4. Originally Posted by skeeter
given ...

$\displaystyle \frac{d\theta}{dt} = \frac{2\pi}{10}$ rad/s

$\displaystyle x = 300$ m

relationship between $\displaystyle x$ and $\displaystyle \theta$ ...

$\displaystyle \theta = \arctan\left(\frac{x}{180}\right)$

take the time derivative of the above equation, sub in your given values and solve for $\displaystyle \frac{dx}{dt}$
how do i take the time derivative? because you cant differentiate
$\displaystyle \theta = \arctan\left(\frac{x}{180}\right)$
with respect to t?

and also if $\displaystyle x = 300$ then cant we just sub this into the above equation?

sorry, i dont think i'm on the right track here..

5. Originally Posted by ipokeyou
how do i take the time derivative? because you cant differentiate
$\displaystyle \theta = \arctan\left(\frac{x}{180}\right)$
with respect to t?

and also if $\displaystyle x = 300$ then cant we just sub this into the above equation?

sorry, i dont think i'm on the right track here..
Post #2 said to use the chain rule and then gave you all you needed. Have you been given examples or done similar questions so that you understand what this means?

From the chain rule: $\displaystyle \frac{dx}{dt} = \frac{dx}{d \theta} \cdot \frac{d \theta}{dt}$.

6. Originally Posted by mr fantastic
Post #2 said to use the chain rule and then gave you all you needed. Have you been given examples or done similar questions so that you understand what this means?

From the chain rule: $\displaystyle \frac{dx}{dt} = \frac{dx}{d \theta} \cdot \frac{d \theta}{dt}$.
yes i have done similar questions. but i dont really understand what the diagram means...

7. Originally Posted by ipokeyou
how do i take the time derivative? because you cant differentiate
$\displaystyle \theta = \arctan\left(\frac{x}{180}\right)$
with respect to t?
You can, using the chain rule - since x and theta are both functions of t.

Originally Posted by ipokeyou
and also if $\displaystyle x = 300$ then cant we just sub this into the above equation?
Yes, to find theta for x = 300. Sub into the differentiated equation to find dx/dt for x = 300 and d theta / dt = 2 pi / 10.

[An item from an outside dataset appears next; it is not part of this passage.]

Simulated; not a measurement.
{"material": "amorphous Ho₀.₆Ta₀.₄O₁.₉ on GaN", "family": "amorphous insulators on GaN and silicon carbide", "design": {"channel": "GaN", "host": "Ho", "guest": "Ta", "share": 0.4, "nitrogen": 0}, "what": "one periodic stack of amorphous Ho₀.₆Ta₀.₄O₁.₉ and GaN(0001), with two interfaces", "formula": "Ga120Ho22Ta14H18N120O77", "method": "Quenched from the melt with the learned potential PET-MAD, and partly relaxed in r²SCAN (our DFT code) with the channel's inner planes held. The barriers use this stack's line-up, HSE06 edges for the channel, and dielectric-dependent PBE0 edges for the vibrating glass. The channel is two mirrored halves, whose backs are capped with hydrogen and face each other across a gap.", "check_against_measurements": {"summary": "Barriers for holes were compared with 18 photoemission values from three groups, mostly of simple oxides on GaN. A change of insulator within one group's values was 0.63 eV off, against 1.03 eV for predicting no change, but among the metal oxides alone it was hardly better than predicting no change. Barriers for electrons failed the same check (1.6 eV off, no better than no change), and oxynitrides, the interface's own dipole and the other properties are unchecked.", "properties": {"barrier for holes": {"bar": "missed, with an error in a change of 0.63 eV, where 0.5 was allowed and predicting no change gives 1.03", "least_change_taken_as_resolved": "0.65 eV"}}, "failed": {"barrier for electrons": "an error in a change of 1.63 eV, against a bar of 0.50 and 1.60 for predicting no change"}}, "known_limit": "Against 12 measured cases on GaN and SiC, ten of this method's conduction edges were within about 0.8 eV, as often high as low. MgO's was about 3 eV too low, and that of an oxide of Al and Ti 1.5 eV too high. So a change in the barrier for electrons between insulators was no better than predicting none. Where our DFT code holds a lanthanide's 4f shell in the core, it uses pslibrary's PAW files with an added f projector. That projector was set by agreement with VASP, so a repeat in VASP isn't wholly independent.", "caveats": ["The learned potential treated Ho as Y. DFT has Ho with its 4f shell in the core, so the edges leave out any 4f levels.", "By our own rule, a cell is partly crystallised if its cations' strongest Bragg peak is over half a perfect crystal's. Glassy ones have 0.15 to 0.4 of it, and some lie between.", "The hybrid's gaps of these glasses can miss those of real films by about 2 eV either way. Silica's is 9.9 eV against a measured 8.9 (Afanas'ev and Stesmans, 2000), and MgO's barriers on GaN are 2.3 eV for holes and 0.1 for electrons, against a measured 1.2 and 2.8 (Supardan and colleagues, 2019)."], "quench_ps": 13.8, "partly_crystallised": false, "strongest_bragg_peak_of_the_cations": 0.222, "barriers_ev": {"electrons": 1.431, "holes": 1.377}, "r2scan_gap_at_one_k_point_ev": 2.422, "largest_force_left_ev_angstrom": 0.096, "structure_from_learned_potential": {"lattice_angstrom": [[9.567, 5.524, 0.0], [-9.567, 5.524, 0.0], [0.0, 0.0, 46.624]], "sites_fractional": [["Ga", 0.9959, 0.4974, 0.6049], ["Ga", 0.1624, 0.8332, 0.6047], ["Ga", 0.9994, 0.9982, 0.5999], ["Ga", 0.1661, 0.3333, 0.6021], ["Ga", 0.3302, 0.6673, 0.6031], ["Ga", 0.3338, 0.1688, 0.6008], ["Ga", 0.5005, 0.501, 0.6015], ["Ga", 0.6652, 0.8319, 0.6], ["Ga", 0.4927, 0.9967, 0.6018], ["Ga", 0.6653, 0.3359, 0.5996], ["Ga", 0.8332, 0.6674, 0.6025], ["Ga", 0.8285, 0.1644, 0.601], ["N", 0.164, 0.6669, 0.5899], ["N", 0.3275, 0.9985, 0.5886], ["N", 0.1661, 0.1679, 0.5877], ["N", 0.3322, 0.5016, 0.589], ["N", 0.496, 0.8322, 0.5882], ["N", 0.4988, 0.3358, 0.5869], ["N", 0.6667, 0.6651, 0.5875], ["N", 0.8313, 0.999, 0.5875], ["N", 0.6613, 0.1643, 0.588], ["N", 0.8346, 0.5019, 0.5881], ["N", 0.9992, 0.8312, 0.5879], ["N", 0.9982, 0.3314, 0.5887], ["Ga", 0.166, 0.6668, 0.5474], ["Ga", 0.3318, 0.9992, 0.5465], ["Ga", 0.1669, 0.1673, 0.546], ["Ga", 0.3332, 0.5005, 0.5465], ["Ga", 0.4989, 0.8329, 0.5462], ["Ga", 0.4998, 0.3339, 0.5456], ["Ga", 0.6671, 0.666, 0.546], ["Ga", 0.8332, 0.0, 0.5458], ["Ga", 0.6658, 0.166, 0.546], ["Ga", 0.8346, 0.5009, 0.5464], ["Ga", 0.0003, 0.8324, 0.5463], ["Ga", 0.0001, 0.3337, 0.5467], ["N", 0.0, 0.5, 0.5324], ["N", 0.1667, 0.8333, 0.5324], ["N", 0.0, 0.0, 0.5324], ["N", 0.1667, 0.3333, 0.5324], ["N", 0.3333, 0.6667, 0.5324], ["N", 0.3333, 0.1667, 0.5324], ["N", 0.5, 0.5, 0.5324], ["N", 0.6667, 0.8333, 0.5324], ["N", 0.5, 0.0, 0.5324], ["N", 0.6667, 0.3333, 0.5324], ["N", 0.8333, 0.6667, 0.5324], ["N", 0.8333, 0.1667, 0.5324], ["Ga", 0.0, 0.5, 0.4904], ["Ga", 0.1667, 0.8333, 0.4904], ["Ga", 0.0, 0.0, 0.4904], ["Ga", 0.1667, 0.3333, 0.4904], ["Ga", 0.3333, 0.6667, 0.4904], ["Ga", 0.3333, 0.1667, 0.4904], ["Ga", 0.5, 0.5, 0.4904], ["Ga", 0.6667, 0.8333, 0.4904], ["Ga", 0.5, 0.0, 0.4904], ["Ga", 0.6667, 0.3333, 0.4904], ["Ga", 0.8333, 0.6667, 0.4904], ["Ga", 0.8333, 0.1667, 0.4904], ["N", 0.1667, 0.6667, 0.4766], ["N", 0.3333, 1.0, 0.4766], ["N", 0.1667, 0.1667, 0.4766], ["N", 0.3333, 0.5, 0.4766], ["N", 0.5, 0.8333, 0.4766], ["N", 0.5, 0.3333, 0.4766], ["N", 0.6667, 0.6667, 0.4766], ["N", 0.8333, 1.0, 0.4766], ["N", 0.6667, 0.1667, 0.4766], ["N", 0.8333, 0.5, 0.4766], ["N", 0.0, 0.8333, 0.4766], ["N", 1.0, 0.3333, 0.4766], ["Ga", 0.1667, 0.6667, 0.4347], ["Ga", 0.3333, 1.0, 0.4347], ["Ga", 0.1667, 0.1667, 0.4347], ["Ga", 0.3333, 0.5, 0.4347], ["Ga", 0.5, 0.8333, 0.4347], ["Ga", 0.5, 0.3333, 0.4347], ["Ga", 0.6667, 0.6667, 0.4347], ["Ga", 0.8333, 1.0, 0.4347], ["Ga", 0.6667, 0.1667, 0.4347], ["Ga", 0.8333, 0.5, 0.4347], ["Ga", 0.0, 0.8333, 0.4347], ["Ga", 1.0, 0.3333, 0.4347], ["N", 0.0, 0.5, 0.4209], ["N", 0.1667, 0.8333, 0.4209], ["N", 0.0, 0.0, 0.4209], ["N", 0.1667, 0.3333, 0.4209], ["N", 0.3333, 0.6667, 0.4209], ["N", 0.3333, 0.1667, 0.4209], ["N", 0.5, 0.5, 0.4209], ["N", 0.6667, 0.8333, 0.4209], ["N", 0.5, 0.0, 0.4209], ["N", 0.6667, 0.3333, 0.4209], ["N", 0.8333, 0.6667, 0.4209], ["N", 0.8333, 0.1667, 0.4209], ["Ga", 0.0, 0.5, 0.379], ["Ga", 0.1667, 0.8333, 0.379], ["Ga", 0.0, 0.0, 0.379], ["Ga", 0.1667, 0.3333, 0.379], ["Ga", 0.3333, 0.6667, 0.379], ["Ga", 0.3333, 0.1667, 0.379], ["Ga", 0.5, 0.5, 0.379], ["Ga", 0.6667, 0.8333, 0.379], ["Ga", 0.5, 0.0, 0.379], ["Ga", 0.6667, 0.3333, 0.379], ["Ga", 0.8333, 0.6667, 0.379], ["Ga", 0.8333, 0.1667, 0.379], ["N", 0.1667, 0.6667, 0.3652], ["N", 0.3333, 1.0, 0.3652], ["N", 0.1667, 0.1667, 0.3652], ["N", 0.3333, 0.5, 0.3652], ["N", 0.5, 0.8333, 0.3652], ["N", 0.5, 0.3333, 0.3652], ["N", 0.6667, 0.6667, 0.3652], ["N", 0.8333, 1.0, 0.3652], ["N", 0.6667, 0.1667, 0.3652], ["N", 0.8333, 0.5, 0.3652], ["N", 0.0, 0.8333, 0.3652], ["N", 1.0, 0.3333, 0.3652], ["H", 0.3333, 1.0, 0.3434], ["H", 0.1667, 0.1667, 0.3434], ["H", 0.3333, 0.5, 0.3434], ["H", 0.5, 0.8333, 0.3434], ["H", 0.6667, 0.6667, 0.3434], ["H", 0.6667, 0.1667, 0.3434], ["H", 0.8333, 0.5, 0.3434], ["H", 0.0, 0.8333, 0.3434], ["H", 1.0, 0.3333, 0.3434], ["Ga", 0.0041, 0.5032, 0.9968], ["Ga", 0.1693, 0.842, 0.9987], ["Ga", 0.9934, 0.9985, 0.0024], ["Ga", 0.1702, 0.3274, 0.998], ["Ga", 0.3319, 0.6637, 0.9967], ["Ga", 0.3385, 0.1712, 0.0005], ["Ga", 0.5088, 0.5092, 0.9993], ["Ga", 0.6686, 0.8346, 0.0035], ["Ga", 0.5021, 0.0015, 0.0071], ["Ga", 0.6701, 0.3474, 0.9974], ["Ga", 0.8435, 0.6732, 0.0027], ["Ga", 0.8355, 0.1683, 0.9979], ["N", 0.169, 0.671, 0.0117], ["N", 0.3372, 0.0039, 0.0146], ["N", 0.1672, 0.1635, 0.0141], ["N", 0.3353, 0.4997, 0.0124], ["N", 0.4956, 0.8306, 0.0142], ["N", 0.5042, 0.34, 0.0136], ["N", 0.6739, 0.6711, 0.0154], ["N", 0.8309, 0.0058, 0.0156], ["N", 0.6694, 0.1742, 0.0114], ["N", 0.8393, 0.5008, 0.0138], ["N", 0.0063, 0.8403, 0.0156], ["N", 0.003, 0.3344, 0.0116], ["Ga", 0.1668, 0.6669, 0.0542], ["Ga", 0.3316, 0.0001, 0.0565], ["Ga", 0.1668, 0.1669, 0.0556], ["Ga", 0.3335, 0.4997, 0.0546], ["Ga", 0.4982, 0.8307, 0.0565], ["Ga", 0.5011, 0.3347, 0.0553], ["Ga", 0.6674, 0.6662, 0.0565], ["Ga", 0.8335, 0.0015, 0.0566], ["Ga", 0.6695, 0.1702, 0.0554], ["Ga", 0.8348, 0.4996, 0.0553], ["Ga", 0.0011, 0.8343, 0.0565], ["Ga", 0.0011, 0.3341, 0.0543], ["N", 0.0, 0.5, 0.0694], ["N", 0.1667, 0.8333, 0.0694], ["N", 0.0, 0.0, 0.0694], ["N", 0.1667, 0.3333, 0.0694], ["N", 0.3333, 0.6667, 0.0694], ["N", 0.3333, 0.1667, 0.0694], ["N", 0.5, 0.5, 0.0694], ["N", 0.6667, 0.8333, 0.0694], ["N", 0.5, 0.0, 0.0694], ["N", 0.6667, 0.3333, 0.0694], ["N", 0.8333, 0.6667, 0.0694], ["N", 0.8333, 0.1667, 0.0694], ["Ga", 0.0, 0.5, 0.1114], ["Ga", 0.1667, 0.8333, 0.1114], ["Ga", 0.0, 0.0,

Originally Posted by ipokeyou
yes i have done similar questions. but i dont really understand what the diagram means...
Use whatever you can...

8. Originally Posted by ipokeyou
yes i have done similar questions. but i dont really understand what the diagram means...
If you understand problems involving related rates, then you ought to understand how the chain rule is used. So substitute the things told to you in this thread into the 'formula' I gave in my previous post.

9. Originally Posted by ipokeyou
how do i take the time derivative? because you cant differentiate
$\displaystyle \theta = \arctan\left(\frac{x}{180}\right)$
with respect to t?
sure you can ...

$\displaystyle \frac{d}{dt}\left[\theta = \arctan\left(\frac{x}{180}\right)\right]$

$\displaystyle \frac{d\theta}{dt} = \frac{\frac{1}{180}}{1 + \left(\frac{x}{180}\right)^2} \cdot \frac{dx}{dt}$

10. Originally Posted by skeeter
sure you can ...

$\displaystyle \frac{d}{dt}\left[\theta = \arctan\left(\frac{x}{180}\right)\right]$

$\displaystyle \frac{d\theta}{dt} = \frac{\frac{1}{180}}{1 + \left(\frac{x}{180}\right)^2} \cdot \frac{dx}{dt}$
oh. that's what i did. but i thought it was wrong... sorry about that. but thanks!